- [WHAT IS NEEDED]
Only the lines below between the ones containing "InAg (Pmma), relaxed in r2SCAN" and "InAg (Pmma), relaxed in HSE06", inclusive, are to be reproduced, each exactly as it stands.

- [DATA PROVIDED]
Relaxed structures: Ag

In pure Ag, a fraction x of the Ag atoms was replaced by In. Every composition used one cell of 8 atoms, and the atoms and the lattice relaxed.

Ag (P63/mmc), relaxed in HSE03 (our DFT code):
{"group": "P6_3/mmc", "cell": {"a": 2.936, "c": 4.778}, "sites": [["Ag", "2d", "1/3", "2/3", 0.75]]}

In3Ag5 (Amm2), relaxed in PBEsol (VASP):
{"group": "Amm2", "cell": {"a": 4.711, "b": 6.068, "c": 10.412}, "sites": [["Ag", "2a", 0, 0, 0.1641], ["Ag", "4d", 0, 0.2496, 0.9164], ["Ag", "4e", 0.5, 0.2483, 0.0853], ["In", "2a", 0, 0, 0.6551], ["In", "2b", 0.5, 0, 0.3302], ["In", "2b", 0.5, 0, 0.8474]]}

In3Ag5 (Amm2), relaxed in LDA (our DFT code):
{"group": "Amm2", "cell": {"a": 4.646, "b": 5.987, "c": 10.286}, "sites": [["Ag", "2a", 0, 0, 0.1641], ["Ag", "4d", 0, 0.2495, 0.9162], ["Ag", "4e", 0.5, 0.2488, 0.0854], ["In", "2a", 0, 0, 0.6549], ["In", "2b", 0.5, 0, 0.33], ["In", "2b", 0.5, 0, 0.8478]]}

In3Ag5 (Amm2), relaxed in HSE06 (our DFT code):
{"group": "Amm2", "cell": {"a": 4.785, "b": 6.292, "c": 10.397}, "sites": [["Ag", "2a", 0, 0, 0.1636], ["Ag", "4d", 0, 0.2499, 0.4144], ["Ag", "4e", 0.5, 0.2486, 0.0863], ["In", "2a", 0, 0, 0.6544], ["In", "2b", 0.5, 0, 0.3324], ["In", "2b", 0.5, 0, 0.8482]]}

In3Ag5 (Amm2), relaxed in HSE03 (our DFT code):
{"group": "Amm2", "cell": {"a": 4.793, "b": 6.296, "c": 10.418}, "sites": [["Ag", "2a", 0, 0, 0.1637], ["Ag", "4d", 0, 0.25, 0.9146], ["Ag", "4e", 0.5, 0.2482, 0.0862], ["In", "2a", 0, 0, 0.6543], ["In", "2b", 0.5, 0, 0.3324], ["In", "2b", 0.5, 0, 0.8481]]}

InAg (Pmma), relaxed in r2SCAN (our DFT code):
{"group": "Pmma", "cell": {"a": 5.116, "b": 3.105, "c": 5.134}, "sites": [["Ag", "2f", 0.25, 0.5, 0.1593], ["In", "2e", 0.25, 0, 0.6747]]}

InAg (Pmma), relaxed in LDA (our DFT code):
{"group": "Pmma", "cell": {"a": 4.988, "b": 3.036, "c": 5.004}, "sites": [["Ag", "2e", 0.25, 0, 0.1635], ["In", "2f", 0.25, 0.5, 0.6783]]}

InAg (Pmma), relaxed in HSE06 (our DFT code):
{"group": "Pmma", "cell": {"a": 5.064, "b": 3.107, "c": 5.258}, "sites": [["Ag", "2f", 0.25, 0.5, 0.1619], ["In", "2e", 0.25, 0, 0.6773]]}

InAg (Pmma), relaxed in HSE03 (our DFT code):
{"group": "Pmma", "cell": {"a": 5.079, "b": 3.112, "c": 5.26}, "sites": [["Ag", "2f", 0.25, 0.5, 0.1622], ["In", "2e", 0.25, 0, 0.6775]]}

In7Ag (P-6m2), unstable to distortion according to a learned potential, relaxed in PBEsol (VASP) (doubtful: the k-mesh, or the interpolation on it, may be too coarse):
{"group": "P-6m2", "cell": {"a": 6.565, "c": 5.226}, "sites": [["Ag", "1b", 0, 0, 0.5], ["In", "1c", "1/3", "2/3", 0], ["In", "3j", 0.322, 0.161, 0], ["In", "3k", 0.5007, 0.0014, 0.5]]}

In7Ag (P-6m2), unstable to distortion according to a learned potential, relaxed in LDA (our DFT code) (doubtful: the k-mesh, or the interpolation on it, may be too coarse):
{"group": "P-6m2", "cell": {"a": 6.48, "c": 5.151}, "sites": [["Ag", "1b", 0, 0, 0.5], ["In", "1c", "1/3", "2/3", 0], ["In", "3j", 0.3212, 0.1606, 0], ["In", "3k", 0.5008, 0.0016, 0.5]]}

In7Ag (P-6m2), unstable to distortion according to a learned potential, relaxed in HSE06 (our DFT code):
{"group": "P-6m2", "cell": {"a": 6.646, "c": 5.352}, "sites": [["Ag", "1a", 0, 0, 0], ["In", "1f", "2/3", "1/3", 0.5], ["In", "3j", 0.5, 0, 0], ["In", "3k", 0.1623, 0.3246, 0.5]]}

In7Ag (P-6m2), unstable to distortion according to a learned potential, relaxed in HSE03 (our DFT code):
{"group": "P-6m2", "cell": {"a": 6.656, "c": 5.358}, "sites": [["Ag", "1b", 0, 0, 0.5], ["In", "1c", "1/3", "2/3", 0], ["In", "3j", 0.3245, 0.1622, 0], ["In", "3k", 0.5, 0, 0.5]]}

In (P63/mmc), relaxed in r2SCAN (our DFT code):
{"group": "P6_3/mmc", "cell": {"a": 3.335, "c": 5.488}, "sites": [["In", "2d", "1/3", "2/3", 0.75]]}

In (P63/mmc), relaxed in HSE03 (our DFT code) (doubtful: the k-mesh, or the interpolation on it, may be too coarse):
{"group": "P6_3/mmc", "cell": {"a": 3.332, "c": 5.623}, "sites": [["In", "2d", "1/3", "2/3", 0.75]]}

---

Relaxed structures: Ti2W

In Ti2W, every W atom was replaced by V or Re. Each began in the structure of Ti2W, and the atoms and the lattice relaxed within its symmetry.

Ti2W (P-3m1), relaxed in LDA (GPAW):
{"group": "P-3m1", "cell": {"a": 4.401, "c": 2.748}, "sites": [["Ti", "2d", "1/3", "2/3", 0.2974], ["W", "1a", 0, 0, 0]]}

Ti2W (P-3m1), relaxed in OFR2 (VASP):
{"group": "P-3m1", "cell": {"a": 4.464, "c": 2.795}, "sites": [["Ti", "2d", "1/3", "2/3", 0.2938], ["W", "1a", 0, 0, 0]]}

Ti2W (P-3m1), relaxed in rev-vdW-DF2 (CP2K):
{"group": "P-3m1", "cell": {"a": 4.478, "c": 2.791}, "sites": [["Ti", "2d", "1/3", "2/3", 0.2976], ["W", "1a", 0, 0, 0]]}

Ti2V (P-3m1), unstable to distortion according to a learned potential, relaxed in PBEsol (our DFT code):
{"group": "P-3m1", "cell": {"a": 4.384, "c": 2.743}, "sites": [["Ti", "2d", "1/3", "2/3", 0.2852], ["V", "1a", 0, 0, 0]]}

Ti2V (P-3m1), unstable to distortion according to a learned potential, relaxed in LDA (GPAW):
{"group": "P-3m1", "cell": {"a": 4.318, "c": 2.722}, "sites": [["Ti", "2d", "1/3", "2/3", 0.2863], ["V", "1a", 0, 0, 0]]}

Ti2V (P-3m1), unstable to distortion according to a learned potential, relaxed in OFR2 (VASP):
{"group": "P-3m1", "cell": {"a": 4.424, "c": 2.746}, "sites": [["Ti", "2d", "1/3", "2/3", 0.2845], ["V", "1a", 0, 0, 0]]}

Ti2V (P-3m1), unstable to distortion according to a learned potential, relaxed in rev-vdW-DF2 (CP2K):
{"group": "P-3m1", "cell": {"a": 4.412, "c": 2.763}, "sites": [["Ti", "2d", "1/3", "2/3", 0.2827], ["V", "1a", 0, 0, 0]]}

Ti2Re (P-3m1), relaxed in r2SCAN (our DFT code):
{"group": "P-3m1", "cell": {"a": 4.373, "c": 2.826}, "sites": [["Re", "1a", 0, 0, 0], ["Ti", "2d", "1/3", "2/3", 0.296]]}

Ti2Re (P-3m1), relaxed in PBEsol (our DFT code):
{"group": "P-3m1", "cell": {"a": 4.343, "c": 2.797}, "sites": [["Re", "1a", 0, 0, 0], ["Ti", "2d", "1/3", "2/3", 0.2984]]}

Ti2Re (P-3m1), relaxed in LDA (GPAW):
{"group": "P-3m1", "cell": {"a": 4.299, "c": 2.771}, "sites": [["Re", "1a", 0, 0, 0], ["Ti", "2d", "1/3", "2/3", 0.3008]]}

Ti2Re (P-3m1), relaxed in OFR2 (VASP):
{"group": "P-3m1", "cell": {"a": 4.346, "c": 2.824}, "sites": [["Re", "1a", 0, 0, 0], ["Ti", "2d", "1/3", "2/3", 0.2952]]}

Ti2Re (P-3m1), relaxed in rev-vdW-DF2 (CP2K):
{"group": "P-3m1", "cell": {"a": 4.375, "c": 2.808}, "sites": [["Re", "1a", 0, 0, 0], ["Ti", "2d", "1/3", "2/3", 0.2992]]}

- [REPLY TO THE EXERCISE]
InAg (Pmma), relaxed in r2SCAN (our DFT code):
{"group": "Pmma", "cell": {"a": 5.116, "b": 3.105, "c": 5.134}, "sites": [["Ag", "2f", 0.25, 0.5, 0.1593], ["In", "2e", 0.25, 0, 0.6747]]}

InAg (Pmma), relaxed in LDA (our DFT code):
{"group": "Pmma", "cell": {"a": 4.988, "b": 3.036, "c": 5.004}, "sites": [["Ag", "2e", 0.25, 0, 0.1635], ["In", "2f", 0.25, 0.5, 0.6783]]}

InAg (Pmma), relaxed in HSE06 (our DFT code):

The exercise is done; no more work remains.